You have to look at the total investment rate and the total savings rate. Over the long term they should not drift apart and for low inflation you want the savings rate to exceed the investment rate. When people decide to cut back on consumption .i.e. they want to save, they will save regardless of what savings vehicle they end up choosing. The real interest rate (interest rate minus inflation) is way too low for the Lira. A bank account with Lira deposits is simply an extremely bad savings vehicle. People just stop saving, or they put their savings elsewhere, mostly USD, EUR and sometimes Bitcoin. Banning foreign or cryptocurrencies doesn't really do anything, it's akin to pointing a gun at someone and saying they should put their money into a bank account anyway.

Ok, lets assume a perfect savings vehicle called SV exists (0% yield and 0% volatility). We can benchmark the yield of currencies against this savings vehicle. For the sake of the argument assume that Lira has 10% inflation and 0% interest then it will have -10% yield. Picking SV will grant you 0% yield, which is 10% more than the Lira.

If you raise the interest rate to 10% then the Lira will have 0% yield. It will be equivalent to SV but SV is considered more trustworthy. SV has effectively set a lower bound for interest rates. Any lower and people will just run away from the Lira. Therefore the interest rate must be higher than inflation and this premium depends on how confident "savers" are. You are basically pricing in the default rate.

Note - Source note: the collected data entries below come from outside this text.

Relaxed point defects in CdCa3Te4O16 (P2)

Each is one defect in a periodic cell, named by the atoms that it adds and removes. Nearby atoms may have rearranged, and its site needn't be the most stable one. Unless it was free, the lattice is the bulk crystal's, which may come from another functional.

One O vacancy (Ca12Cd4O63Te16), relaxed in r2SCAN:
95
Lattice="-10.3593 0 -0.0502 -15.5079 0 9.9353 0 12.6601 0" pbc="T T T"
Te -5.156 0.945 -0.019
Te -10.149 1.064 -0.001
Cd -5.148 4.179 -0.007
Te -7.746 7.212 -0.032
Te -2.59 7.284 -0.012
O -3.999 2.231 0.639
O -8.888 8.489 0.642
O -3.721 8.573 0.655
O -8.819 5.716 0.848
O -3.641 5.788 0.878
O -9.199 11.961 0.919
O -4.091 12.133 0.876
O -11.885 6.909 1.542
O -11.331 0.549 1.583
O -6.198 0.592 1.6
O -6.7 6.844 1.58
O -11.761 4.152 1.706
O -6.617 4.075 1.761
O -11.5 10.453 1.824
O -6.294 10.49 1.824
Ca -12.864 2.137 2.42
Te -12.914 5.415 2.427
Te -10.308 11.73 2.445
Te -7.749 5.37 2.458
Ca -10.327 8.486 2.481
Ca -5.15 8.489 2.474
Te -5.14 11.767 2.49
Ca -7.617 2.124 2.678
O -14.044 4.12 3.117
O -8.889 4.066 3.134
O -14.372 10.481 3.131
O -9.237 10.444 3.245
O -14.427 0.583 3.311
O -9.222 0.578 3.34
O -8.796 6.841 3.349
O -13.965 6.879 3.339
O -11.844 5.752 4.044
O -16.557 12.173 4.044
O -6.681 5.721 4.071
O -11.345 12.145 4.081
O -16.944 8.499 4.239
O -11.424 2.231 4.285
O -16.571 2.257 4.316
O -11.754 8.497 4.305
Te -10.268 0.938 4.943
Cd -15.459 4.191 4.947
Cd -10.312 4.17 4.949
Ca -18.065 10.513 4.941
Ca -12.868 10.509 4.925
Te -15.431 0.937 4.952
Te -12.912 7.219 4.953
Te -7.737 7.22 4.952
O -14.26 2.223 5.572
O -9.106 2.218 5.617
O -14.057 8.504 5.616
O -8.876 8.504 5.622
O -19.171 5.749 5.807
O -14.416 12.097 5.796
O -13.973 5.733 5.855
O -9.209 12.132 5.861
O -17.053 6.894 6.519
O -16.477 0.627 6.557
O -11.314 0.586 6.565
O -11.864 6.873 6.569
O -11.739 4.129 6.745
O -16.927 4.159 6.748
O -11.435 10.498 6.789
O -16.634 10.556 6.837
Ca -12.831 2.142 7.373
Te -18.102 5.428 7.415
Ca -20.677 8.498 7.394
Ca -15.495 8.513 7.437
Te -20.637 11.773 7.409
Ca -18.021 2.167 7.471
Te -12.889 5.389 7.459
Te -15.421 11.807 7.476
O -19.213 4.137 8.142
O -19.5 10.488 8.09
O -14.321 10.463 8.113
O -14.006 4.088 8.184
O -19.594 0.594 8.315
O -14.304 0.56 8.251
O -19.145 6.909 8.308
O -13.955 6.854 8.346
O -22.18 5.741 9.013
O -17.025 5.831 9.007
O -21.7 12.128 9.022
O -16.429 12.271 9.091
O -22.098 8.486 9.24
O -21.854 2.212 9.27
O -16.511 2.353 9.288
O -16.94 8.552 9.251
Cd -15.586 4.34 9.812
Ca -23.228 10.494 9.889
Ca -17.996 10.589 9.904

Let's apply this to a different market. The US (corporate) savings rate is so high that negative interest rates are necessary, the problem is that treasury bonds put an effective 0% interest lower bound. Interest simply cannot shrink lower than that because lower interest rates will simply lead to purchases of treasury bonds. The answer in this case is to raise inflation instead because it acts as negative yield on excess savings. The easiest way is to simply print money and hand it out to those who plan to spend it, the increased spending will drive unemployment down. Another solution is to just increase the investment rate so that excess savings are being soaked up and interest rates will rise naturally.